- Directions for this task
Where in the records does the word "force" occur? Copy each line in which it does.

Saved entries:
★ ★ ★ ★ ★ ★ ★

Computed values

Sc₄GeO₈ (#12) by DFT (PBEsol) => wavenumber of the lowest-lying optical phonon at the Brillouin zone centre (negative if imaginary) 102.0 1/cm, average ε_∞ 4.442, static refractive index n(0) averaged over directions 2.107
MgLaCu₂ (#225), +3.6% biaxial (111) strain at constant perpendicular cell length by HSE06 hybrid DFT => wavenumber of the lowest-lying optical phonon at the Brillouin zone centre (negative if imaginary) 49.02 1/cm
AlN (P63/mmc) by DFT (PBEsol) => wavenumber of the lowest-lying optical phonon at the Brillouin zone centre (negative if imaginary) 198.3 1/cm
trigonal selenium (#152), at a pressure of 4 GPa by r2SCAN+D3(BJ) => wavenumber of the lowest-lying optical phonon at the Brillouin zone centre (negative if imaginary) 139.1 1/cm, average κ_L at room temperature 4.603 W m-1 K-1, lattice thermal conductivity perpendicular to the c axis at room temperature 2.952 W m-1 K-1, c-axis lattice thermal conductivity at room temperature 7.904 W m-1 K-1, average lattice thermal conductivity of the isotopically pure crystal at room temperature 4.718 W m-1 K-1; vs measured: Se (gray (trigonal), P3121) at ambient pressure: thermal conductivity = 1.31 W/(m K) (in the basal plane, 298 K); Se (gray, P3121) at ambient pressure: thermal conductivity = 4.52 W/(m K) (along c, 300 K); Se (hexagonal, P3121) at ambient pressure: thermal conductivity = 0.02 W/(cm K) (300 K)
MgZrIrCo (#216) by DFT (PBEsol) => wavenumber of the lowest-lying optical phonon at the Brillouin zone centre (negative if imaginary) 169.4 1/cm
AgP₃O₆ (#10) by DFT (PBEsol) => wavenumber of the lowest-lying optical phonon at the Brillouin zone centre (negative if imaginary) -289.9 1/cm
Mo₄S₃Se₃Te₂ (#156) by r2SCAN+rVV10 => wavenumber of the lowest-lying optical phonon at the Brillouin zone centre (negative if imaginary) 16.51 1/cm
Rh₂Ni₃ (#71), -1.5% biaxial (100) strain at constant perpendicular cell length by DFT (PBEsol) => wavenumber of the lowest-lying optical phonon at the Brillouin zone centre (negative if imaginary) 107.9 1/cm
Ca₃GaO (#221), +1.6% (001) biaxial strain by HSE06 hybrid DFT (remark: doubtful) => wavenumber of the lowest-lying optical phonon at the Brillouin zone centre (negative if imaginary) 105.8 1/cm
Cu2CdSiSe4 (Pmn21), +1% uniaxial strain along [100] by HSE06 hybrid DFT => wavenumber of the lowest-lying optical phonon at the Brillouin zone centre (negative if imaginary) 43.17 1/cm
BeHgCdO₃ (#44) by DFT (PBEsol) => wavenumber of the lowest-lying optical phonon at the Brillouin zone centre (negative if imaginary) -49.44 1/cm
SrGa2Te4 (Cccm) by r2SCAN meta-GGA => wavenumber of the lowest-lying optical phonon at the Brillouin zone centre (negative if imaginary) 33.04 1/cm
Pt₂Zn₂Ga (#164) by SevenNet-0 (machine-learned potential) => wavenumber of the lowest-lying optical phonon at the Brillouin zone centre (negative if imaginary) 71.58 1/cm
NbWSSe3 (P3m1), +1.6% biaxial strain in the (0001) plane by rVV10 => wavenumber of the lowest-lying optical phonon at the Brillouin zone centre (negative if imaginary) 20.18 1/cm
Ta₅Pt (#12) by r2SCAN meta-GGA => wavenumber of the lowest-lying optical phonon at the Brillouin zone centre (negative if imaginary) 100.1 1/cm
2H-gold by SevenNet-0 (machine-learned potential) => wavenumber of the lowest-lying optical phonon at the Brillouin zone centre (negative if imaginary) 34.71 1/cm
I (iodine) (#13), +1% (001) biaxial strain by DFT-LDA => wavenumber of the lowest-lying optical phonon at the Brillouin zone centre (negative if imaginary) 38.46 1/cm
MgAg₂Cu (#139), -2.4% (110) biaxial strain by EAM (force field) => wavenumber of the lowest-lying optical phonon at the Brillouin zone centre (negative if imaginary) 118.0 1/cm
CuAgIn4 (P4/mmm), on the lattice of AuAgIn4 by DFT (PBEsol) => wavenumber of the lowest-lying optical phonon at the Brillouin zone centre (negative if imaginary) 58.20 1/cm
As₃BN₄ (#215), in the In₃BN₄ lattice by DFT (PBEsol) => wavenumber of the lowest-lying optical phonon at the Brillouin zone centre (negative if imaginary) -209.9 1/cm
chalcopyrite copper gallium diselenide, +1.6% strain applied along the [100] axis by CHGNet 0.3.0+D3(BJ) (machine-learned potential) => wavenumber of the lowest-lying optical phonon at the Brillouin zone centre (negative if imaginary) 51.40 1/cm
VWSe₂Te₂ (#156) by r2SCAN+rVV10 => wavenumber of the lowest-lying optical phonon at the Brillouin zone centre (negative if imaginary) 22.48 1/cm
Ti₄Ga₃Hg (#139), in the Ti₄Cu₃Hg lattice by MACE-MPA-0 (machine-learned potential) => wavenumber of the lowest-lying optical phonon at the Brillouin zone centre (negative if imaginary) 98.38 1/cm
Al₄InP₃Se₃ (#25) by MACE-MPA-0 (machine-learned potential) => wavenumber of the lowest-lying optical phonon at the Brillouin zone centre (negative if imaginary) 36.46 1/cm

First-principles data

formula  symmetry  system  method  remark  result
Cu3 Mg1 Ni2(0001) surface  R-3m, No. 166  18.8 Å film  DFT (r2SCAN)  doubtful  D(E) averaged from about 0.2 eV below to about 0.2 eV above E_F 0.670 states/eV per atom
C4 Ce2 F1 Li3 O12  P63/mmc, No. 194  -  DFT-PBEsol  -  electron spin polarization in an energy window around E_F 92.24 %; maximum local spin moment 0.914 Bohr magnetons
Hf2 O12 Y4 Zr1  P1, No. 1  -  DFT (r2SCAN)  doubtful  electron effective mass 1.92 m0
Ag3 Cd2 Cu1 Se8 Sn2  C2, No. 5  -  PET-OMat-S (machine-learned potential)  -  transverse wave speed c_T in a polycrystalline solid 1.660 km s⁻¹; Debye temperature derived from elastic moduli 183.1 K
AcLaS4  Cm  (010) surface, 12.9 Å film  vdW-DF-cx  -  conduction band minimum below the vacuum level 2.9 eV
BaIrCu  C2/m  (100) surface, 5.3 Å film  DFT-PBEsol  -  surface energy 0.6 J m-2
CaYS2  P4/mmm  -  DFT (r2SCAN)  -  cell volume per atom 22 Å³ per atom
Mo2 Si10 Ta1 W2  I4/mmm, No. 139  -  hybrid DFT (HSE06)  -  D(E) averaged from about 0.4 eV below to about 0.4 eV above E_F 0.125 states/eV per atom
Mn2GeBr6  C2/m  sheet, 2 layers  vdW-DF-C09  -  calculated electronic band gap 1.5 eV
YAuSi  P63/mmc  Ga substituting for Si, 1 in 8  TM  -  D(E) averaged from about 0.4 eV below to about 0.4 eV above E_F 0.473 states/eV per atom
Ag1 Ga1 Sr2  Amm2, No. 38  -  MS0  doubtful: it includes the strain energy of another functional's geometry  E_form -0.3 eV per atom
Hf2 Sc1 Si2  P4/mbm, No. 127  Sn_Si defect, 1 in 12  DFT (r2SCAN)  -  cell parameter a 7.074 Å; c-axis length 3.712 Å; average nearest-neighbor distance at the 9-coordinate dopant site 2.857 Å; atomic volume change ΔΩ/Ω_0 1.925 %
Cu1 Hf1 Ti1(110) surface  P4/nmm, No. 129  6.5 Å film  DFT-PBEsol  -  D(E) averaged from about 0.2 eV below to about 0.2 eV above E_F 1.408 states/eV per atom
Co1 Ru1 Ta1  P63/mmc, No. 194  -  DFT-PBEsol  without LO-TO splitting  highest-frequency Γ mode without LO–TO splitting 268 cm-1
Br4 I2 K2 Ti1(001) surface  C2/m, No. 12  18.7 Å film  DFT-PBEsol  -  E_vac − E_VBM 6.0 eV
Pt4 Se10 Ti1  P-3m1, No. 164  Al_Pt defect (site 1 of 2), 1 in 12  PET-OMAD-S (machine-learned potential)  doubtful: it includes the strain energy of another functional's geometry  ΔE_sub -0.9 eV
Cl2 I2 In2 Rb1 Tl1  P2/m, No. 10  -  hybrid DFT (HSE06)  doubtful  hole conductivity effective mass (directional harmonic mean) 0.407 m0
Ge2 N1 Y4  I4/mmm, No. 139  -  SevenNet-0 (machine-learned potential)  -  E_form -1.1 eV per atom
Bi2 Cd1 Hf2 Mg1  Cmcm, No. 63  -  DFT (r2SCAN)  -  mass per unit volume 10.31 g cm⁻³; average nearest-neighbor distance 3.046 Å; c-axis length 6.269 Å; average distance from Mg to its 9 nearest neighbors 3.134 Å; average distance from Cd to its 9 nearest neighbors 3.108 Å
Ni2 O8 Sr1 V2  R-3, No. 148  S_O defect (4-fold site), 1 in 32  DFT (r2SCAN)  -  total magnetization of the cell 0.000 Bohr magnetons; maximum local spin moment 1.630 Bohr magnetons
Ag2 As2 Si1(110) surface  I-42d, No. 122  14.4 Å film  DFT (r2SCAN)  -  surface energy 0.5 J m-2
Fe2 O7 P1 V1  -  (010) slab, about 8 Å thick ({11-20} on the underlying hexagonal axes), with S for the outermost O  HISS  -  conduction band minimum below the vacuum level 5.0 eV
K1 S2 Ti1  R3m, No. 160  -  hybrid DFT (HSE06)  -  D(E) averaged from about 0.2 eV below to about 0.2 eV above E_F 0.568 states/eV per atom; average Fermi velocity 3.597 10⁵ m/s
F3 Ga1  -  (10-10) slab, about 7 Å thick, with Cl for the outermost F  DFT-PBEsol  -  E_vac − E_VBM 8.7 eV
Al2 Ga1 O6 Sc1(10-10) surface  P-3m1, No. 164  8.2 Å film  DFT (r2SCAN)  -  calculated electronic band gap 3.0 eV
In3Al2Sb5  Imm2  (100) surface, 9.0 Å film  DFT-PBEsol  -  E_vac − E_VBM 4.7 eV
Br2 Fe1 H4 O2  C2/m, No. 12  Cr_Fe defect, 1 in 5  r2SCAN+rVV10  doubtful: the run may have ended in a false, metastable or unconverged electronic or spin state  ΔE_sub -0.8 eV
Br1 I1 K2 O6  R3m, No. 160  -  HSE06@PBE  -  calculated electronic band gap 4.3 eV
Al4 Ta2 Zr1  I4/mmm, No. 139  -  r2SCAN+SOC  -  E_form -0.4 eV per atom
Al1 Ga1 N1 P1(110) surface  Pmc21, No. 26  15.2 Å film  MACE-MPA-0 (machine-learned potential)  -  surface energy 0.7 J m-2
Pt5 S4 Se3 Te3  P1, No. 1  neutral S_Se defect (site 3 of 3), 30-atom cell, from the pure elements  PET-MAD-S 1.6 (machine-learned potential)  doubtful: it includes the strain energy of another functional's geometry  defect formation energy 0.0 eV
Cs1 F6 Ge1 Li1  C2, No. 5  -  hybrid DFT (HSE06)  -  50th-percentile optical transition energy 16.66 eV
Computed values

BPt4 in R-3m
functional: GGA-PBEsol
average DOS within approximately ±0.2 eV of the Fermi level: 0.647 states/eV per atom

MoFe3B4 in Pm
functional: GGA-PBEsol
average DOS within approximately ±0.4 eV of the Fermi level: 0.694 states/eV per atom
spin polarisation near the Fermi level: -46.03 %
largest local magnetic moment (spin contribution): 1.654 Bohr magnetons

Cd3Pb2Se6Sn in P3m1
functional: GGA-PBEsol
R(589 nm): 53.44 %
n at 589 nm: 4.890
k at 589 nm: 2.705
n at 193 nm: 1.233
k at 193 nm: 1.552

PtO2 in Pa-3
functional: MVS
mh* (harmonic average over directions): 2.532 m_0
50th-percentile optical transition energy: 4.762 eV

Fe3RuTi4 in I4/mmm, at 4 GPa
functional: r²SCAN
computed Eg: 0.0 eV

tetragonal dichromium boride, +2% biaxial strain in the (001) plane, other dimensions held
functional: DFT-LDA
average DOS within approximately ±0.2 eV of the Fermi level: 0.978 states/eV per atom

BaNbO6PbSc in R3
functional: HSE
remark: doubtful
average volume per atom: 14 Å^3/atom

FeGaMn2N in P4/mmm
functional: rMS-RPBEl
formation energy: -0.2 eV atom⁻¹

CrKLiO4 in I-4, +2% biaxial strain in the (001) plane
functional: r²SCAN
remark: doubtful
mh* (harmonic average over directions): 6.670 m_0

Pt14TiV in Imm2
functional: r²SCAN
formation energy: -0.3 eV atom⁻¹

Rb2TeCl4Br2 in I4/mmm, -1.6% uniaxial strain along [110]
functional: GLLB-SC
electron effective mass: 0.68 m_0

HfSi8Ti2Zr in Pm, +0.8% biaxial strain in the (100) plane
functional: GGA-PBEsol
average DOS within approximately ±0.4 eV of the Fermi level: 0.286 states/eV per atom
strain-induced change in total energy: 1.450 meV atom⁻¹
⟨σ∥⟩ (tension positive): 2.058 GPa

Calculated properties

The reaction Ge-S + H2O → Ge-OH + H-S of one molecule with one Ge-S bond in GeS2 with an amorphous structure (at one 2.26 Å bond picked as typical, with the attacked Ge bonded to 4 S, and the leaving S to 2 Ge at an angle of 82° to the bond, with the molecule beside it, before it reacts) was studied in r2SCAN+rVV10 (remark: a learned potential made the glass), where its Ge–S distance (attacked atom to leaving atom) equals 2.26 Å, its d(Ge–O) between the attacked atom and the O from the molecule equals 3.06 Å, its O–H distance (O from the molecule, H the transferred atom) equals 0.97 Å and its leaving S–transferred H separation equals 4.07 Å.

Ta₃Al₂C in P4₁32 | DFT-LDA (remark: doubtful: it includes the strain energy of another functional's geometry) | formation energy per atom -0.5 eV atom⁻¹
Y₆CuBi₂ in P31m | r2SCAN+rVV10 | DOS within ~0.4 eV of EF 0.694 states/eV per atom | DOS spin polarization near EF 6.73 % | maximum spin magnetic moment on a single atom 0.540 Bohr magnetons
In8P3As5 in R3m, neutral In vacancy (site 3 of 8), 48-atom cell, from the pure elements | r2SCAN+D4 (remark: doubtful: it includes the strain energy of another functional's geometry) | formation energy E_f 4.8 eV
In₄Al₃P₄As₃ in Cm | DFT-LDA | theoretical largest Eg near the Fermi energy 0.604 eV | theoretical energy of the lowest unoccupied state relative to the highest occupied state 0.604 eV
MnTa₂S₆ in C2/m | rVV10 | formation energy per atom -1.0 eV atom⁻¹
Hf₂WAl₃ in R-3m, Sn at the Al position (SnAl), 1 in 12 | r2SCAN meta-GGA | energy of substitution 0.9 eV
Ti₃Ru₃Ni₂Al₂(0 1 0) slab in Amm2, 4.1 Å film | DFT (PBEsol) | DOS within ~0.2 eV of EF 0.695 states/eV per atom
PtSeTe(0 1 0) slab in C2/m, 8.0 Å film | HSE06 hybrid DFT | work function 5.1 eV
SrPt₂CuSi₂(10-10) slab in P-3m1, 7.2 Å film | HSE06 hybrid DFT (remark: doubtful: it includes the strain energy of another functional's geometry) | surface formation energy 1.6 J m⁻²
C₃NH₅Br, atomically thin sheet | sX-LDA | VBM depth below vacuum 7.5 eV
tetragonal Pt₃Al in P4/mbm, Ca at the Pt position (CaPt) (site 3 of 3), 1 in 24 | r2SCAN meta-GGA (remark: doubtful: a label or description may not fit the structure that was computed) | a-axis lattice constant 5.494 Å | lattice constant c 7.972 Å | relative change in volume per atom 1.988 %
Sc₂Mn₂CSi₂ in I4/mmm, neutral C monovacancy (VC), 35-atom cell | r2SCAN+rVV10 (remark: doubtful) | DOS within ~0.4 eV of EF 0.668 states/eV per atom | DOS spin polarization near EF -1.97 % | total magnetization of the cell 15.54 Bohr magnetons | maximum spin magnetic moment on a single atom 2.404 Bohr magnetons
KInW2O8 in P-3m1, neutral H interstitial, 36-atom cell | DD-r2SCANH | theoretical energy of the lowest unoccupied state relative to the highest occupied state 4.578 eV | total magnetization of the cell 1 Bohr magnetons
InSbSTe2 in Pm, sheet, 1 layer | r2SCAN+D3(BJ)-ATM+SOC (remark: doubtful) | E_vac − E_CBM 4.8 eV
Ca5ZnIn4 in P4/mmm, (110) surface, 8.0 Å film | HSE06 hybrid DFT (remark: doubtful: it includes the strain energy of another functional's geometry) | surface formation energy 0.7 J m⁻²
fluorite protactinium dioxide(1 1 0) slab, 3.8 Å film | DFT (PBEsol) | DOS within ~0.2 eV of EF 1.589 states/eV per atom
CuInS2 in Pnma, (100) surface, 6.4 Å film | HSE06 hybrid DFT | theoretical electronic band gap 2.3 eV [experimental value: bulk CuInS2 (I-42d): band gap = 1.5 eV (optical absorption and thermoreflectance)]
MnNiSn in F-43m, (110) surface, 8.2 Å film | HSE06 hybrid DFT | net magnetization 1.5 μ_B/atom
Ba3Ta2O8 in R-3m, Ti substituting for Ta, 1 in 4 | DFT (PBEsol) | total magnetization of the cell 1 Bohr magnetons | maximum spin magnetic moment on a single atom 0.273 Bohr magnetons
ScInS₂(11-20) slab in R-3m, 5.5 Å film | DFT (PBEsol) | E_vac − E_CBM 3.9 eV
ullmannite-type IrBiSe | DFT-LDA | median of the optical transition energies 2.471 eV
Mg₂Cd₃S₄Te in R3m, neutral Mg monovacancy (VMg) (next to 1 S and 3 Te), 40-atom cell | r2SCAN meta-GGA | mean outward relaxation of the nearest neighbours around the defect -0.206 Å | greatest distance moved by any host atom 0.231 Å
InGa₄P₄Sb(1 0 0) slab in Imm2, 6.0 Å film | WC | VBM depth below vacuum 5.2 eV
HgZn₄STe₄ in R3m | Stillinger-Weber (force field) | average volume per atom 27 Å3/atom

★ ★ ★ ★ ★ ★ ★

- Written answer
MgAg₂Cu (#139), -2.4% (110) biaxial strain by EAM (force field) => wavenumber of the lowest-lying optical phonon at the Brillouin zone centre (negative if imaginary) 118.0 1/cm
HgZn₄STe₄ in R3m | Stillinger-Weber (force field) | average volume per atom 27 Å3/atom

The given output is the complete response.